The town was intended for permanency, according to Alfred Hull, a son of Mrs. C. E. Hull.
“This town was laid out like a city,” said Hull, with its wide streets and large lots. The family-sized homes were well-built and attractively designed. McKenna was built to last.”
Three sons, eight grandchildren and four great grandchildren of Mrs. Hull call McKenna home. The children leave home to attend college, then return to rear their families in McKenna, sometimes driving long distances to work.
“You can’t beat these little towns for a place to live,” said Edward Daskam, Jr., who, with his wife and 2-year-old daughter, Danielle, were visiting over the week-end. “I own a home here, and I’d live here if my work wasn’t so far away.”
Daskam is in construction work in Vancouver.
Natives of McKenna think that at last inflation has hit their town. Prices range upward from $100 for a vacant lot up to $5,000 for a large house. One home has been for sale for $4,500 for a long period.
“Too high,” commented a diner at the Virgil Daskam cafe. “That’s why it hasn’t sold.”

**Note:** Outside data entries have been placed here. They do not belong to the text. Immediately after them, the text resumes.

amorphous Zr63Hf21Ti9Nb7 oxide
functional: ML-r2SCAN with HSE06's shift
remark: a learned potential made the glass; this method failed a lab check
predicted Tauc gap: 4.45 eV

amorphous Ge16Se76Te8
functional: ML-r2SCAN with HSE06's shift
remark: a learned potential made the glass; this method failed a lab check
predicted Tauc gap: 1.47 eV

glassy Se₀.₄₁S₀.₂₆Ge₀.₁₉Te₀.₁₄
functional: ML-r2SCAN with HSE06's shift
remark: a learned potential made the glass; this method failed a lab check
predicted Tauc gap: 1.49 eV

amorphous Si61Al23Ni16 oxide
functional: ML-r2SCAN with HSE06's shift
remark: a learned potential made the glass; this method failed a lab check
predicted Tauc gap: 5.27 eV

amorphous Si53P29Te18 oxide
functional: ML-r2SCAN with HSE06's shift
remark: a learned potential made the glass; this method failed a lab check
predicted Tauc gap: 4.36 eV

glassy Sb₀.₄₅S₀.₃₇Se₀.₁₁Ge₀.₀₇
functional: ML-r2SCAN with HSE06's shift
remark: a learned potential made the glass; this method failed a lab check
predicted Tauc gap: 0.94 eV

glassy Al₀.₄₃La₀.₂Ba₀.₁₉Si₀.₁₈O₁.₅
functional: ML-r2SCAN with HSE06's shift
remark: a learned potential made the glass; this method failed a lab check
predicted Tauc gap: 5.92 eV

glassy silicon calcium aluminum oxynitride (Si₀.₇₂Ca₀.₁₇Al₀.₁₁O₁.₁₈₃N₀.₃₉₄)
functional: ML-r2SCAN with HSE06's shift
remark: a learned potential made the glass; this method failed a lab check
predicted Tauc gap: 5.65 eV

glassy tantalum hafnium oxynitride (Ta₀.₅₄Hf₀.₄₆O₁.₀₈₈N₀.₇₈₈)
functional: ML-r2SCAN with HSE06's shift
remark: a learned potential made the glass; this method failed a lab check
predicted Tauc gap: 3.26 eV

glassy Y₀.₃₈Ta₀.₃₂Hf₀.₃O₁.₉₇
functional: ML-r2SCAN with HSE06's shift
remark: a learned potential made the glass; this method failed a lab check
predicted Tauc gap: 5.02 eV

amorphous Si74Ta16Hf10 oxide
functional: ML-r2SCAN with HSE06's shift
remark: a learned potential made the glass; this method failed a lab check
predicted Tauc gap: 5.49 eV

amorphous As37Se51Te12
functional: ML-r2SCAN with HSE06's shift
remark: a learned potential made the glass; this method failed a lab check
predicted Tauc gap: 1.29 eV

When the mill closed many of the workers were in debt to the company store, but they didn’t “owe their souls” to it. Most of them were given a chance to work out their store bills helping Goodwin tear down the mill, clean up the property and guard the company’s holdings.
“The company was good to us,” said an old-timer. “I remember the time a new store manager put up signs stating that it was mandatory for workers to do all their trading at the store.
“It didn’t last long though,” he continued. “The big boss came to town and ordered the signs taken down.”
The “big boss” was Valentine H. May. He established the town about 1908. It was incorporated in 1914 with George R. Biddle, J. T. Gregory and H. R. Rolland as trustees.
May is remembered as “a man who never married, but one who loved everybody.”
Although they probably haven’t given much though to their holdings in the McKenna Lumber Co. of late years, the major stockholders today live in the eastern part of the United States. The estate of the late William E. Boeing, however, owns 60-1000 shares.